Almost a quarter of New Zealand's most highly skilled people have left the country - the biggest exodus of skilled workers from any developed nation.
A new report by the Organisation for Economic Cooperation and Development (OECD) takes official statistics from its 30 member nations to produce data on the numbers of expatriates from all countries.
It shows that 464,465 people born in New Zealand were living in 26 other OECD countries at the last censuses in 2000 and 2001.
The figures also show that 24.2 per cent of all New Zealand-born people with tertiary educations now live overseas.
Only two other nations come anywhere near this level of "brain drain" - Ireland (also 24.2 per cent, though marginally behind New Zealand) and tiny Luxembourg (22.2 per cent).
New Zealand's brain drain is nearly 10 times worse than Australia's. Only 2.5 per cent of tertiary-educated people born in Australia live outside their homeland.
The actual number of Kiwi expatriates is even higher than the figures indicate, because they count only OECD countries.
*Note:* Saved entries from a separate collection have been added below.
Computed values

## Al(NMe2)3 adsorbed on Si(100)-(2×1), with one OH and one H on each dimer, and every OH on the same side of the row, coverage 0.85 per nm², reacted: AlC6H19N3 (with H from the surface, on O)
ωB97M-V//r2SCAN+rVV10 results
remark: not checked against measurements; counts from the monomer, though the vapour can be largely dimers; other products may be lower
reactive adsorption energy from the gas (negative if exothermic): -3.07 eV

## O2 on amorphous SiO2 bearing 2.1 nm⁻² –OSi(CH3)3 and 2.1 nm⁻² OH, coverage 0.69 per nm², reacted: CH3O2 (with CH3 from the surface, on Si)
RPBE-D3//r2SCAN+rVV10 results
remark: not checked against measurements; one small patch, and a learned potential made the glass; the surface is metastable, as it has a lower form; other products may be lower
reactive adsorption energy from the gas (negative if exothermic): -1.48 eV

## ZnEt2 adsorbed on bare α-Al2O3(0001), coverage 0.73 per nm², reacted: split into ZnC2H5 (on O) and C2H5 (on Al), 1 Zn-C bond opened
RPBE-D3//r2SCAN+rVV10 results
remark: not checked against measurements; other products may be lower
reactive adsorption energy from the gas (negative if exothermic): -2.23 eV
First-principles data

monoclinic MnFeO3 in Cc / HSE06 / magnetic moment per atom 0.00 Bohr magnetons per atom
orthorhombic KFeF4 (potassium tetrafluoroferrate(III)) in Pmm2 / HSE06 / magnetic moment per atom 0.28 Bohr magnetons per atom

First-principles data

At the BEEF-vdW level, a S atom occupying a P lattice site in BaSrPd2P2 (space group P-3m1, No. 164) (sublattice concentration 1/8) (remark: doubtful) shows a density of states within about 0.4 eV of the Fermi level of 0.510 states/eV per atom.

According to r2SCAN+D3(BJ), YZr5Ti6Ir6 (space group P-1, No. 2) (two solute atoms near each other) has a density of states within about 0.4 eV of the Fermi level of 0.736 states/eV per atom.

At the r²SCAN level, Ru substituting for Zr (6-fold site) in hexagonal ZrO (space group P-62m) (1 in 18) shows a density of states within about 0.4 eV of the Fermi level of 0.204 states/eV per atom.

According to HSE06, a neutral Zr-on-Ta antisite (site 1 of 3) in ZrTa5Mo6 (space group C2/m, No. 12) (24-site supercell) has a density of states within about 0.4 eV of the Fermi level of 0.863 states/eV per atom.

According to PBEsol, a Nb atom occupying a Mo lattice site in ordered TaW0.5Mo0.5 (space group F-43m, No. 216) (sublattice concentration 1/8) has a density of states within about 0.4 eV of the Fermi level of 0.749 states/eV per atom.

According to MS-B86bl, TiPt4S3Se7 (space group Cm) has a density of states within about 0.4 eV of the Fermi level of 0.138 states/eV per atom.

According to PBEsol, a neutral Zn vacancy (site 2 of 3) in PtZn3 (space group C2/m) (32-atom cell) has a density of states within about 0.4 eV of the Fermi level of 0.307 states/eV per atom.

According to PBEsol, a Ge atom occupying an Au lattice site in delta-AuSn (sublattice concentration 1/16) has a density of states within about 0.4 eV of the Fermi level of 0.362 states/eV per atom.

According to PBEsol, a neutral missing Ti atom (5-fold site) in Ti4N3 (space group I4/mmm, No. 139) (35-site supercell) has a density of states within about 0.4 eV of the Fermi level of 0.565 states/eV per atom.

At the HSE12s level, anti-ThCr2Si2-type La2BiO2 shows a density of states within about 0.4 eV of the Fermi level of 0.147 states/eV per atom.

According to HSE06, a Hf atom occupying a Sc lattice site (10-fold site) in Sc3FeSi3 (space group C2/m, No. 12) (sublattice concentration 1/18) has a density of states within about 0.4 eV of the Fermi level of 0.396 states/eV per atom.

At the r²SCAN level, the neutral O interstitial in RuPt (space group P4/mmm, No. 123) (32-site supercell) shows a density of states within about 0.4 eV of the Fermi level of 1.298 states/eV per atom.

They also exclude three OECD nations which did not count the numbers of New Zealand-born people separately - Germany, Italy and South Korea.
The report comes days after Immigration Minister Paul Swain signalled a campaign using family members to tell skilled young expatriates about jobs at home.
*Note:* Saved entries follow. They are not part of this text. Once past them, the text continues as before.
1. HfTiNb2N4 [Pmm2]: r2SCAN DOS near EF (about ±0.4 eV) 0.392 states/eV per atom
2. AuInSn [R-3m], (0001) surface, 7.6 Å film: PBE+D3(BJ) (remark: doubtful: it includes the strain energy of another functional's geometry) surface energy per unit area 0.73 J/m^2
3. rhombohedral LiBiO₃ [R3̄c, No. 167], (112̄0) facet, 10.9 Å film: PBE E_vac − E_CBM 7.20 eV
4. Hf2TiWSi8 [C222]: PBE DOS near EF (about ±0.4 eV) 0.305 states/eV per atom
5. Li2CdZnP2 [R3m], (11-20) surface, 6.3 Å film: PBEsol (remark: doubtful: it includes the strain energy of another functional's geometry) surface energy per unit area 0.67 J/m^2
6. monoclinic HSnPO₃ [Cc, No. 9], 2D slab, 2 layers: TPSS ionization potential 5.93 eV
7. hexagonal NbSiC₂ [P6₃mc, No. 186], substitutional Bi on the Si site, 1 in 8: PBEsol DOS near EF (about ±0.4 eV) 0.375 states/eV per atom
8. Sc5AlN6 [C2/m], (100) surface, 6.6 Å film: HSE06+D3(BJ) calculated band gap 1.54 eV
9. TiZrCN [P4/mmm]: r2SCAN volume per atom 11.4 Å^3/atom
10. GaSe, 2D slab: PBE E_vac − E_CBM 4.01 eV
11. Zn3O2S [Imm2]: PBE calculated smallest direct gap 0.481 eV
12. hexagonal NaLiO [P6₃/mmc, No. 194], neutral missing Na atom, 24-atom cell, from the pure elements: MACE-MPA-0 (machine-learned potential) formation enthalpy 1.21 eV
13. rhombohedral ordered Si₂.₅GeSn₀.₅C [R3m, No. 160]: r2SCAN ΔEf 0.47 eV per atom
14. monoclinic ordered Mg₀.₂₅Cd₀.₇₅O [Cm, No. 8], (010) facet, 8.9 Å film: HSE06 calculated band gap 2.22 eV
15. cubic CuNi₂O₄ [Fd3̄m, No. 227]: PBE (remark: doubtful) DOS near EF (about ±0.4 eV) 0.546 states/eV per atom, spin polarisation in the vicinity of the Fermi level 59.55 %
16. tetragonal RuCoNiCu [I4̄m2, No. 119]: SevenNet-0 (machine-learned potential) (remark: without LO-TO splitting) highest phonon wavenumber at q = 0 (without LO–TO splitting) 227 cm-1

{"formula": "CdCuGe2P3As", "sg": "P1", "xc": "DFT (r2SCAN)", "ΔH_f [eV per atom]": -0.1}
{"formula": "27H-SiC", "case": "+0.5% axial strain in the [11-20] direction", "xc": "DFT (r2SCAN)", "strain energy E_s [meV atom⁻¹]": 0.396, "uniaxial stress (tension positive) [GPa]": 2.455}
{"formula": "GaInPSb", "sg": "P3m1", "xc": "QSGW", "calculated band gap [eV]": 0.8}
{"formula": "Al5Ru2Ta", "sg": "I4/mmm", "xc": "LDA (VWN)", "calculated band gap [eV]": 0.0}
{"formula": "Zr4VS6Se4", "sg": "P3m1", "xc": "HISS", "max. atomic spin moment m_s [μ_B]": 1.940}
{"formula": "PtTlPO6", "sg": "P312", "xc": "hybrid DFT (HSE06)", "remark": "doubtful: it includes the strain energy of another functional's geometry", "ΔH_f [eV per atom]": -1.2}
{"formula": "Mn5Ni", "sg": "Amm2", "case": "+3% uniaxial strain along [010]", "xc": "DFT (r2SCAN)", "DOS near E_F (about ±0.2 eV) [states/eV per atom]": 1.272, "strain energy E_s [meV atom⁻¹]": 7.770, "uniaxial stress (tension positive) [GPa]": 7.503}
{"formula": "Ga2AgCuS3Te", "sg": "Cm", "xc": "sX-LDA", "calculated band gap [eV]": 0.9}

| formula | symmetry | case | functional | modulus of rigidity (Hill average) [GPa] | VRH Young's modulus [GPa] | Voigt-Reuss-Hill Poisson ratio ν_VRH | longitudinal sound speed in the polycrystalline material [km/s] | transverse sound velocity v_t of the polycrystalline aggregate [km/s] |
|---|---|---|---|---|---|---|---|---|
| PbPtO4 | P2/m, monoclinic | with the lattice vectors of SnPtO4 | PBEsol | 54.71 | 150.7 | 0.377 | 4.967 | 2.205 |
DFT results

| Compound | Symmetry | Theory | Remark | Result | measured |
|---|---|---|---|---|---|
| InNi<sub>8</sub>Y<sub>3</sub> | R3m, no. 160 | DFT-r2SCAN | - | mean atoms-in-molecules (AIM) basin volume for Y 14.1 Å3; mean atoms-in-molecules (AIM) basin volume for Ni 14.4 Å3; mean atoms-in-molecules (AIM) basin volume for In 18.2 Å3 | - |
| Mg14SnSb | P-6m2 | DFT-r2SCAN | metallic, and in good metals electrons carry most of the heat | K/G 2.21; compressional wave velocity 5.09 km/s; transverse elastic wave velocity v<sub>t</sub> 2.70 km/s; average speed of sound 3.02 km/s; Debye temperature (Θ<sub>D</sub>) 318 K; theoretical minimum κ<sub>L</sub> 0.73 W/(m K) | - |
| Hf<sub>2</sub>N<sub>2</sub>O | P2/c, no. 13 | r2SCAN + SOC | - | SOC-induced valence-band spin splitting 0.00 meV; valence-band spin-splitting coefficient α 0.00 eV Å; magnitude of the conduction-band spin splitting 0.00 meV; spin-splitting coefficient α<sub>CB</sub> 0.00 eV Å | - |
| Ca<sub>4</sub>Ge<sub>3</sub>Pt<sub>4</sub> | C2/c, no. 15 | DFT-r2SCAN | - | mean atomic volume 20 Å³ per atom | - |
| NbFeCoGa | F-43m | DFT-r2SCAN | - | relative change in magnetic moment per unit volumetric strain, (dM/M)/(dV/V) 2.15; K 176 GPa | - |
| C<sub>44</sub>H<sub>26</sub> | P-1, no. 2 | r2SCAN+rVV10 shifted to the HSE06 gap | - | calculated onset–gap separation (E<sub>onset</sub> − E<sub>gap</sub>) 0.02 eV; photon energy hν at the 10 per micron onset of direct absorption 2.57 eV; direct optical absorption coefficient α at λ = 589 nm 0.00 per μm; ideal solar cell efficiency η (thickness L = 0.5 μm, direct absorption) 13.1 % | - |
| KMgCl3 | Pm-3m | DFT-r2SCAN | - | energy above the convex hull 21 meV per atom; cohesive energy 3.49 eV atom⁻¹; calculated density 2.30 g/cc | KMgCl3 (phase not stated): density 2.2 g/cm³ |
| As<sub>2</sub>BaF<sub>22</sub>Xe<sub>5</sub> | Fmmm, no. 69 | r2SCAN shifted to the HSE06 gap | - | photon energy hν at the 1 per micron onset of direct absorption 5.41 eV; calculated onset–gap separation (E<sub>onset</sub> − E<sub>gap</sub>) 0.79 eV; photon energy hν at the 10 per micron onset of direct absorption 6.61 eV; direct optical absorption coefficient α at λ = 589 nm 0.00 per μm; ideal solar cell efficiency η (thickness L = 0.5 μm, direct absorption) 0.0 % | - |
| FMn<sub>3</sub>O<sub>5</sub> | Pmn2<sub>1</sub>, no. 31 | r2SCAN+U | - | total magnetic moment per atom 1.1 μB/atom | - |
| AgCl<sub>2</sub>Cs | P4/nmm, no. 129 | DFT-HSE06 | - | calculated minimum direct band gap 4.12 eV; calculated E<sub>g</sub> (with SOC) 3.77 eV | AgCl2Cs (Cmcm): optical gap 4.38 eV (powder, indirect, microcrystals grown with NaCl additive (Na/Ag = 0.5), Tauc plot) |
| BiCrPd<sub>14</sub> | P4/mmm, no. 123 | DFT-r2SCAN | - | Cr magnetic moment 3.42 μB | - |
| indium metaphosphate (InP<sub>3</sub>O<sub>9</sub>) | Cc, no. 9 | DFT-r2SCAN | - | elastic tensor component C<sub>11</sub> 114 GPa; elastic tensor component C<sub>12</sub> 37.0 GPa; elastic tensor component C<sub>13</sub> 19.8 GPa; elastic tensor component C<sub>22</sub> 107 GPa; elastic tensor component C<sub>23</sub> 32.5 GPa; elastic tensor component C<sub>33</sub> 71.0 GPa | - |
| Ba3Zn3Al | Cmcm | DFT-r2SCAN | - | dip position in the reflection spectrum 410 nm; dip reflectivity R<sub>dip</sub> 44 % | - |
| CrO<sub>4</sub>Sn | P2<sub>1</sub>/c, no. 14 | DFT-HSE06 | - | calculated electronic band gap 1.7 eV | - |
| GaRhRuV | F-43m, no. 216 | DFT-r2SCAN | - | mean atomic volume 13 Å³ per atom | - |
| GdNiO<sub>2</sub> | C2/m, no. 12 | r2SCAN+U | - | VB1–VB2 splitting in the spin channel of the VBM 0.00 eV | - |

No age breakdown of the expatriates is available, but Waikato University population expert Richard Bedford said they would include both young people on short-term overseas experience (OE) and others lured by bigger overseas incomes to help pay off student loans now averaging $14,424 for each student.
"Certainly that is the case for some people prepared to live in relatively harsh conditions in the United Kingdom where they can earn big salaries," Dr Bedford said.
However, New Zealand's figures also reflect the country's small size alongside a bigger neighbour. Three-quarters (77 per cent) of all NZ-born expatriates have just hopped across the Tasman to Australia.
This means there are more New Zealanders outside the country (464,465) than Australians outside Australia (328,405). There are 355,765 Kiwis in Australia but only 56,142 Australians here.
Both countries have a lot more foreign-born immigrants than emigrants. Even if New Zealanders are excluded, Australia has 3.7 million foreign-born residents (21 per cent of its population), while New Zealand has 624,405 foreign-born (18 per cent), excluding Australians.
The report shows that immigrants to both countries are more highly educated than the average Australian or New Zealander, reflecting selection systems in both countries which target skilled migrants.
But expatriates who leave both countries are even more highly educated than the immigrants, and better qualified than expats from anywhere else, except the US and Japan.